Skip to contents

For each input term, queries the AGROVOC SPARQL endpoint for concepts whose skos:prefLabel or skos:altLabel contains the term, ranks the matches by Levenshtein distance to the canonical label, and returns the best hit. Results are cached on disk via cache_path so that repeated runs over the same vocabulary do not re-query FAO.

Usage

causal_ontology_agrovoc_align(
  terms,
  cache_path = NULL,
  max_per_term = 5L,
  endpoint = "https://agrovoc.fao.org/sparql",
  timeout_sec = 60L,
  verbose = FALSE
)

Arguments

terms

Character vector of free-text terms (typically the nodes of a Knowledge Graph).

cache_path

Optional .rds file path.
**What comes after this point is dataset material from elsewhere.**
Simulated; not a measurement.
{"formula": "CaAg3O(PO4)3", "space_group": "P2_1/m", "property": "relaxed structure and formation energy", "method": {"name": "r²SCAN", "program": "dft", "known_error": "On oxides and halides in our tests, it missed measured formation enthalpies by 0.07 eV per atom and volumes by 1% on average. Its competing phases and elements may have used any of our builds. Put on one zero, their energies agreed within 0.13 meV per atom in nine of ten, but about one magnetic run in fifty ended in another state."}, "notes": ["The hull is built from a list of measured and predicted phases of these elements, in the same method. Most of those were relaxed by a learned potential and then loosely by DFT, which in a few left the potential's cell as it was.", "In our tests the cohesive energies of 22 transition metals missed by 0.4 eV per atom on average, and a compound carries its elements' errors in proportion.", "The states at the Fermi level are averaged over about 0.1 eV.", "A label such as Ag1 counts that element's sites, in the structure's order.", "The formation energy is relative to fcc Ag, fcc Ca, black P (measured enthalpies usually start from red P or else from white P, which lies higher) and O₂ molecules.", "Our list of phases has no other structure of this formula, so none was compared.", "The relaxed crystal is itself among the listed phases, one from the Materials Project.", "Without a U, r²SCAN can turn an insulating oxide or halide with moments into a metal.", "r²SCAN can give a metal moments that are too large, or that the real one lacks, and can choose the wrong order."], "caution": "Some of these results are doubtful; see the notes after them.", "values": {"formation_energy_eV_per_atom": -1.629, "energy_above_hull_meV_per_atom": 102, "cohesive_energy_eV_per_atom": 4.52, "band_gap_eV": 0.0, "states_at_fermi_level_per_eV_per_atom": 0.15, "unenhanced_sommerfeld_coefficient_mJ_per_K2_per_mol_of_atoms": 0.35, "density_g_per_cm3": 4.32, "volume_Å3_per_atom": 12.79, "magnetic_order": "ferromagnetic", "kind_of_order_is_decided_in_this_method": false, "net_moment_μB_per_formula_unit": 0.2, "dimensions_of_bonding": 3, "is_polar": false, "nearest_neighbours_Å": {"P–O": 1.49, "Ag–O": 1.99, "Ca–O": 2.25}, "neighbours": {"Ag1, Ag2 and Ag3": "6 O (4 at 1.99 to 2.08 and 2 at 2.47 to 2.62 Å)", "Ca": "6 O at 2.25 to 2.43 Å [1 more O at 3.17 Å]", "P1, P2 and P3": "4 O at 1.49 to 1.57 Å", "O1": "1 P at 1.52 Å, 1 Ca at 2.42 Å and 2 Ag at 2.55 Å", "O2 and O10": "1 P at 1.54 to 1.55 Å and 1 Ag at 1.99 to 2.08 Å (P–O–Ag 131 to 138°)", "O3 and O5": "1 P at 1.56 to 1.57 Å and 2 Ag (1 at 2.03 to 2.06 and 1 at 2.55 to 2.62 Å)", "O4": "1 P at 1.49 Å and 1 Ca at 2.25 Å", "O6": "3 Ag at 2.01 Å", "O7": "1 P at 1.50 Å and 2 Ag at 2.47 and 2.53 Å", "O8 and O9": "1 P at 1.55 to 1.56 Å, 1 Ag at 2.04 to 2.07 Å (P–O–Ag 128 to 134°) and 1 Ca at 2.36 to 2.43 Å"}, "shortest_distances_of_other_pairs_Å": {"Ag–P": 2.83, "Ag–Ag": 3.24, "Ag–Ca": 3.65}, "lowest_mixture_of_other_formulas": [{"formula": "Ag3P2O7", "space_group": "C2/c", "share_of_atoms": 0.6, "formation_energy_eV_per_atom": -1.503, "structure_is_from": "OQMD"}, {"formula": "Ca2P2O7", "space_group": "P4_1", "share_of_atoms": 0.275, "formation_energy_eV_per_atom": -3.003}, {"formula": "O2", "space_group": "C2/m", "share_of_atoms": 0.125, "formation_energy_eV_per_atom": -0.028, "structure_is_from": "the Materials Project"}], "energy_above_that_mixture_meV_per_atom": 102}, "structure": {"cell": {"a": 7.55, "b": 6.477, "c": 10.642, "beta": 100.67}, "sites": [["Ag", "2a", 0, 0, 0], ["Ag", "2e", 0.2629, 0.25, 0.5921], ["Ag", "2e", 0.7233, 0.25, 0.7489], ["Ca", "2e", 0.7029, 0.25, 0.188], ["P", "2e", 0.2053, 0.25, 0.2761], ["P", "2e", 0.3236, 0.25, 0.9072], ["P", "2e", 0.762, 0.25, 0.4895], ["O", "2e", 0.0228, 0.25, 0.1877], ["O", "2e", 0.1475, 0.25, 0.4086], ["O", "2e", 0.3961, 0.25, 0.7792], ["O", "2e", 0.477, 0.25, 0.0173], ["O", "2e", 0.6, 0.25, 0.5629], ["O", "2e", 0.8561, 0.25, 0.9306], ["O", "2e", 0.928, 0.25, 0.5925], ["O", "4f", 0.2014, 0.0561, 0.9002], ["O", "4f", 0.2598, 0.5689, 0.6086], ["O", "4f", 0.3242, 0.0659, 0.2514]], "relaxed_in": "r²SCAN", "before_relaxation": {"source": "a calculated one from the Materials Project", "space_group": "P2_1/m", "cell": {"a": 7.548, "b": 6.633, "c": 10.806, "beta": 99.21}, "sites": [["Ag", "2a", 0, 0, 0], ["Ag", "2e", 0.2581, 0.25, 0.5824], ["Ag", "2e", 0.7164, 0.25, 0.7518], ["Ca", "2e", 0.6647, 0.25, 0.1898], ["P", "2e", 0.2236, 0.25, 0.2685], ["P", "2e", 0.3174, 0.25, 0.8972], ["P", "2e", 0.762, 0.25, 0.4917], ["O", "2e", 0.0466, 0.25, 0.1761], ["O", "2e", 0.1499, 0.25, 0.3951], ["O", "2e", 0.395, 0.25, 0.7709], ["O", "2e", 0.4668, 0.25, 0.0068], ["O", "2e", 0.5977, 0.25, 0.5651], ["O", "2e", 0.8525, 0.25, 0.932], ["O", "2e", 0.9248, 0.25, 0.5959], ["O", "4f", 0.1989, 0.0551, 0.8883], ["O", "4f", 0.2549, 0.5723, 0.6043], ["O", "4f", 0.3487, 0.0706, 0.2486]]}}, "notes_on_the_results": {"notes": ["DFT reaches this structure both by itself and after a learned potential has taken the relaxation's first steps. No distortion of lower symmetry was looked for, except any that an order of spins or orbitals brings, so the crystal may be unstable against one.", "Its moments are too faint for the states to be ranked, so the kind of order isn't decided.", "Through its 6 O, Ag1 shares edges with 2 Ag and 2 Ca, and corners with 2 Ag (Ag–O–Ag 120°) and 4 P. Through its 6 O, Ag2 shares an edge with 1 Ag, and corners with 1 Ag (Ag–O–Ag 139°), 2 Ca and 6 P. Through its 6 O, Ag3 shares edges with 1 Ag and 1 P, and corners with 3 Ag (Ag–O–Ag 120 to 139°) and 3 P. Through its 6 O, Ca shares edges with 2 Ag and 1 P, and corners with 2 Ag and 4 P. Through its 4 O, P1 shares corners with 5 Ag and 1 Ca. Through its 4 O, P2 shares corners with 4 Ag and 3 Ca. Through its 4 O, P3 shares edges with 1 Ag and 1 Ca, and corners with 4 Ag."]}, "run_times": {"relaxation_and_ground_state": ["The learned potential PET-MAD, first guess at the structure, which DFT may not use (40 atoms): 27 s on 4 vCPUs (AMD EPYC).", "r²SCAN single point, 12 runs: from 10 s (40 atoms, 18 k-points, spin-polarised) to 3.1 min (80 atoms, 32 k-points, spin-polarised, light settings) on 16 vCPUs, summing to 11 min.", "r²SCAN relaxation, 3 runs (40 atoms, spin-polarised): from 93 s (36 k-points, 10 steps) to 2.6 min (80 k-points, 9 steps) on 16 vCPUs (Intel Xeon), summing to 6.7 min.", "r²SCAN single point with band energies (40 atoms, 200 k-points, bands at 160 k-points, spin-polarised): 5.7 min on 16 vCPUs (Intel Xeon).", "Together these used 6.3 vCPU-hours."]}}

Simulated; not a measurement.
{"formula": "YCuF5", "space_group": "C2/c", "property": "magnetic ordering temperature, exchange couplings and magnons", "method": {"name": "r²SCAN+U (U = 3 eV on Cu) fit to collinear orders' energies, with a classical Monte Carlo", "program": "The DFT code and UppASD 6.0.2", "known_error": "Our tests had too few crystals with such spins to give its error."}, "notes": ["These values belong to the calculated collinear order, which may well not be the real one, and another order would have others.", "The couplings are from the energies of collinear orders, with the relaxed crystal held. 15 runs were made, in cells of up to 28 atoms. The k-meshes have 24 to 48 points.", "The Curie–Weiss temperature is much rougher than an ordering temperature, and can have the wrong sign where couplings compete.", "With the same couplings, quantum spins S would have mean-field and Curie–Weiss temperatures (S + 1)/S times as large as these classical ones.", "With a U the couplings and magnons may still be too strong. Classical spins order too low, which can hide that in the temperature.", "The remaining notes are on the crystal's structure and ground state.", "In our tests on five chlorides and bromides, the gap in r²SCAN with a U was up to 1.5 eV too narrow. We have tested no fluoride, whose gap may be several eV too narrow.", "r²SCAN+U can choose the wrong magnetic order, or give one to a crystal that really has none."], "caution": "Some of these results are doubtful; see the notes after them.", "values": {"neel_temperature_K": null}, "structure": {"cell": {"a": 8.737, "b": 6.935, "c": 7.274, "beta": 113.56}, "sites": [["Y", "4e", 0, 0.4416, 0.25], ["Cu", "4a", 0, 0, 0], ["F", "4e", 0, 0.1131, 0.25], ["F", "8f", 0.0147, 0.3224, 0.9639], ["F", "8f", 0.2314, 0.0358, 0.6237]], "relaxed_in": "r²SCAN+U (U = 3 eV on Cu)", "starting_structure": "a calculated one from the Alexandria database"}, "ground_state": {"method": "r²SCAN+U", "program": "dft", "energy_above_hull_meV_per_atom": 57, "magnetic_order": "antiferromagnetic"}, "notes_on_the_results": {"notes": ["Without a U, this fit gave KCuF₃ five times its measured temperature, so with spins on Cu none of the figures below is given as a value.", "They are fitted to E = −Σ J e·e over pairs of unit vectors, so a positive J favours parallel spins. There are 6 couplings, out to 7.3 Å, which take in those of longer bonds. Of the couplings, 4 are too small to tell from none, and taken as none. The fit misses the energies by 0.13 meV per spin, where those energies span 7.1 meV per spin. So large a misfit could hide weak couplings that matter, so the results are rough. The spins are Cu 1.0 μB, by the orders' net moments.", "The chief couplings in meV, each with the first atom's number of such neighbours and how their spins lie: Cu–Cu −3.42 (2 at 3.64 Å, opposed), +0.16 (2 at 6.94 Å, parallel).", "All of one atom's couplings add up to: Cu +7.17 meV. In such a sum each counts as positive where it favours this order. In the model, parallel spins lie 6.8 meV per spin above this order, with the structure held.", "In the model this order is stable against every small turn, so no spiral, canting or other order lies lower.", "In a classical Monte Carlo (UppASD) it orders at 5.5 K, against 28 K in mean field. In one direction its order has next to no stiffness, since its layers or chains are hardly coupled or since couplings cancel, and a lone layer or chain of such spins never quite orders. So the Monte Carlo's figure is only an estimate: the temperature at which the order spreads across the finite sample that was simulated, or across one of its layers. Whether and where the real crystal orders would depend on its anisotropy and on quantum fluctuations, which are left out. The Curie–Weiss temperature is −25 K for these classical spins.", "Magnons, by UppASD's linear spin-wave theory without anisotropy: their band is 15 meV wide, and long waves travel at 7.6 km/s in the fastest direction. The long waves' speed in the slowest direction couldn't be settled."]}, "run_times": {"this_property": ["r²SCAN+U single point, 2 runs (14 atoms, 48 k-points, spin-polarised): 16 to 19 s each on 4 vCPUs (AMD EPYC).", "r²SCAN+U single point, 13 runs (28 atoms, spin-polarised): from 11 s (24 k-points) to 32 s (30 k-points) on 16 vCPUs (AMD EPYC), summing to 3.5 min.", "UppASD, classical Heisenberg Monte Carlo temperature scan with the model's ground state and spin waves (2 spins and 4 couplings per cell, supercells of some thousands of spins): 23 s on 16 vCPUs (AMD EPYC).", "Together these used 64 vCPU-minutes."]}}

When supplied, the function reads cached matches on entry and writes updated matches on exit.

max_per_term

Integer — how many candidates to request per term (AGROVOC query LIMIT). The best one is kept.

endpoint

Override the SPARQL endpoint URL.

timeout_sec

Per-query timeout.

verbose

Logical — print one line per queried term.

Value

A data frame with columns term (input), uri (AGROVOC concept), label (AGROVOC pref label), distance (Levenshtein of lowercased label vs term).